[Qemu-block] [PULL 4/9] qcow2: Document some maximum size constraints

qemu-block

[Date Prev][Date Next][Thread Prev][Thread Next][Date Index][Thread Index]

[Qemu-block] [PULL 4/9] qcow2: Document some maximum size constraints

From:	Kevin Wolf
Subject:	[Qemu-block] [PULL 4/9] qcow2: Document some maximum size constraints
Date:	Mon, 19 Nov 2018 15:29:39 +0100

From: Eric Blake <address@hidden>

Although off_t permits up to 63 bits (8EB) of file offsets, in
practice, we're going to hit other limits first.  Document some
of those limits in the qcow2 spec (some are inherent, others are
implementation choices of qemu), and how choice of cluster size
can influence some of the limits.

While we cannot map any uncompressed virtual cluster to any
address higher than 64 PB (56 bits) (due to the current L1/L2
field encoding stopping at bit 55), qemu's cap of 8M for the
refcount table can still access larger host addresses for some
combinations of large clusters and small refcount_order.  For
comparison, ext4 with 4k blocks caps files at 16PB.

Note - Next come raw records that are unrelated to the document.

CoH(PF3)2 adsorbed on Co/Si-terminated CoSi(100)
functional: RPBE//rev-vdW-DF2
remark: the same calculation in rev-vdW-DF2 missed its lab check
formation energy (against Co(s), HF(g), PH3(g) and H2(g)): -3.67 eV

h-BN-like Al0.75Sc0.25N with 18.8% Si and 6.25% compensating vacancies on the cation sublattice, constrained to be planar, 0 GPa, Al24Sc12Si9N48 quasirandom supercell, single configuration
functional: DFT (LDA)
remark: the same calculation in HSE06 missed its lab check
calculated band gap (counting any defect levels): 1.85 eV

one Sb atom on free-standing monolayer 1H-WS2 with one S vacancy in the upper face
functional: r2SCAN+rVV10
remark: this method missed its lab check
binding energy (at its deepest site, against the free atom, positive if bound): 3.00 eV
energy relative to the free atom (at the transition state for passing through): 4.96 eV
energy relative to bulk Sb (at its deepest site): -0.21 eV
energy relative to bulk Sb (at the transition state for passing through): 7.75 eV
energy relative to an adatom on the pristine sheet (at its deepest site): -2.76 eV
energy relative to an adatom on the pristine sheet (at the transition state for passing through): 5.20 eV

low-cristobalite SiO2 (101) facet terminated by single silanols at 4.9/nm², surface O atom (bonded to H and Si, and to Nb of the adsorbate; donating an H bond to O; level with the adsorbate-free surface's top heavy atom) beside intact adsorbed Nb(OEt)5, areal coverage of 0.61 per square nanometer
functional: r2SCAN ΔSCF on r2SCAN+rVV10 geometries
remark: its lab check passed, but had no case like this
core-level O 1s binding energy (from the vacuum level of the adsorbate-free surface, calibrated to one measured line): 538.79 eV
core-level O 1s binding-energy shift (relative to the substrate's own line): 0.82 eV
initial-state part of the O 1s shift (relative to the substrate's own line): 0.75 eV
final-state (screening) part of the O 1s shift (relative to the substrate's own line): 0.07 eV

rutile TiO2 in P4_2/mnm, magnesium incorporated on the titanium sublattice, net charge -2 e
functional: DFT (r2SCAN)
remark: such values missed their lab check, which had only other elements
initial-state Ti 2p binding-energy shift from the perfect crystal (mean over 2 atoms 2.9 Å from the defect's centre): -0.21 eV
initial-state Ti 2p binding-energy shift from the perfect crystal (mean over 3 atoms 3.5 Å from the defect's centre): -0.12 eV

Pca2_1 Hf0.5Zr0.5O2 (011) slab in vacuum (8 cation layers), polar axis along c, alternating Hf/Zr layers, 1 OH⁻ added to the positive face and 1 H⁺ to the negative face per 1×2 cell (75 Å²)
functional: LDA on r2SCAN+rVV10 geometries
remark: not checked against measurements
energy of the crystal that it was cut from relative to the bulk monoclinic (P21/c) phase: 43.3 meV per cation

hydrogen at the coincidence-lattice interface of iridium (111) with the oxygen-terminated (0001) face of α-quartz SiO2, 1 solute per 0.83 nm², 13:4 surface unit cell match, twist angle 13.9°, SiO2 strain -0.4% and -0.4%
functional: DFT (r2SCAN)
remark: this method missed its lab check; an idealized interface, with no sites tried inside the SiO2; the partner has distorted; the fracture surfaces are metastable; the bare oxygen-rich face may have a lower form
Rice-Wang change in the work of separation per solute atom (negative if embrittling) (solute on the Ir fracture surface): 0.85 eV
change in the work of separation per area (solute on the Ir fracture surface): 0.16 J/m²

ZnO in the layered hexagonal phase, with the layers constrained to be flat, epitaxially strained to the (0001) plane of the wurtzite phase at -2% biaxial strain
functional: r2SCAN+rVV10
remark: not checked against measurements
energy relative to the wurtzite film: 385.1 meV per formula unit

OH-terminated a-WO3 (4.1 OH/nm²) as a model for tungsten native oxide, reaction O-H* + Hf(MeCp)2Me2 → O-Hf(MeCp)2Me* + CH4 (Hf(MeCp)2Me2 = dimethylbis(methylcyclopentadienyl)hafnium), A = 1.46 nm² per cell
functional: r2SCAN+rVV10
remark: one patch of a glass that a learned potential made
Bader charge of the reacting O atom at the transition state: -1.06 e
Bader charge of the reacting H atom at the transition state: 0.55 e
Bader charge of the reacting Hf atom at the transition state: 2.17 e
Bader charge of the reacting C atom at the transition state: -0.52 e

CuAu-ordered Ga0.5Al0.5As in P-4m2, germanium incorporated on the gallium sublattice, alloy with an ordered atomic arrangement
functional: DFT (r2SCAN)
Bader charge of the Ge atom (defect charge +1): 0.56 e

amorphous InGaZnO_x (In/Ga/Zn molar ratio 1/1/2), O atom (neighbours Zn at 1.94 Å (which has 3 O), Zn at 1.96 Å (4 O), Zn at 2.11 Å (4 O), Zn at 2.26 Å (4 O); 2.72 Å from the defect) at an O vacancy (charge 0; the missing O was bonded to 1 In, 1 Ga and 2 Zn; nearest metals Ga at 1.7 Å, Zn at 1.7 Å, In at 1.8 Å, Zn at 2.3 Å and In at 3.4 Å)
functional: LAK ΔSCF on r2SCAN geometries
remark: not checked against measurements; a learned potential made the glass
core-level O 1s binding-energy shift (relative to its element's mean in the defect-free film): -0.22 eV

W in Im-3m
functional: r2SCAN+rVV10
cohesive energy: 8.35 eV/atom
measured: cohesive energy = 851 kJ/mol (heat of sublimation)

amorphous Al2O3 with 7.2 OH per 100 Å² of surface, BCl3 adsorbed, cell footprint 1.11 nm², gas pressure set to 10 Pa
functional: transition-state theory on HSE06-D3(BJ)//r2SCAN+rVV10
remark: not checked against measurements; includes a surface proton's move; one patch of a glass that a learned potential made; the slab has a lower form
log10 of the equilibrium fractional coverage by the intact molecule, ignoring reactions (250 °C): 0.0

amorphous InGaZnO_x (In/Ga/Zn molar ratio 1/4/1), Ga atom (neighbours O at 1.88, 1.89 and 1.93 Å; nearest metal Zn at 2.98 Å; 1.85 Å from the defect) with the most spin in its sphere at an O vacancy (charge +1; the missing O was bonded to 1 In and 3 Ga; nearest metals Ga at 1.8 Å, Ga at 2.1 Å, Ga at 2.5 Å, In at 2.5 Å and Ga at 3.2 Å)
functional: DFT (r2SCAN)
remark: a learned potential made the glass; this form is never the stable one in HSE06
net s spin on the atom (in its PAW sphere): 0.174 electrons
net p spin on the atom (in its PAW sphere): 0.134 electrons
net d spin on the atom (in its PAW sphere): 0.000 electrons

otherwise clean GaAs(001)-β2(2×4), reaction H* + H* → H2(g) (recombinative desorption) at a threefold atom at the trench's edge and the dimer atom that it bears (Ga-H and As-H), 2.55 nm² cell
functional: r2SCAN+rVV10
zero-point correction to the activation barrier: -0.09 eV
zero-point correction to the reaction energy (to the separated products): -0.12 eV

threefold-coordinated Ge atom with one dangling bond and three Ge neighbours, near the interface between GeO2 and Ge(001), at a depth of 1.5 Å in the Ge from interface 2
functional: hybrid DFT (HSE06)
remark: one site in one model; one charge is only metastable; this method failed its lab check on Si and SiC
transition level above valence band of Ge (+1/0): -0.50 eV
transition level below conduction band of Ge (+1/0): 1.16 eV
transition level above valence band of amorphous GeO2 (+1/0): 2.67 eV
transition level below conduction band of amorphous GeO2 (+1/0): 2.51 eV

Another interesting limit: for compressed clusters, the L2 layout
requires an ever-smaller maximum host offset as cluster size gets
larger, down to a 512 TB maximum with 2M clusters.  In particular,
note that with a cluster size of 8k or smaller, the L2 entry for
a compressed cluster could technically point beyond the 64PB mark,
but when you consider that with 8k clusters and refcount_order = 0,
you cannot access beyond 512T without exceeding qemu's limit of an
8M cap on the refcount table, it is unlikely that any image in the
wild has attempted to do so.  To be safe, let's document that bits
beyond 55 in a compressed cluster must be 0.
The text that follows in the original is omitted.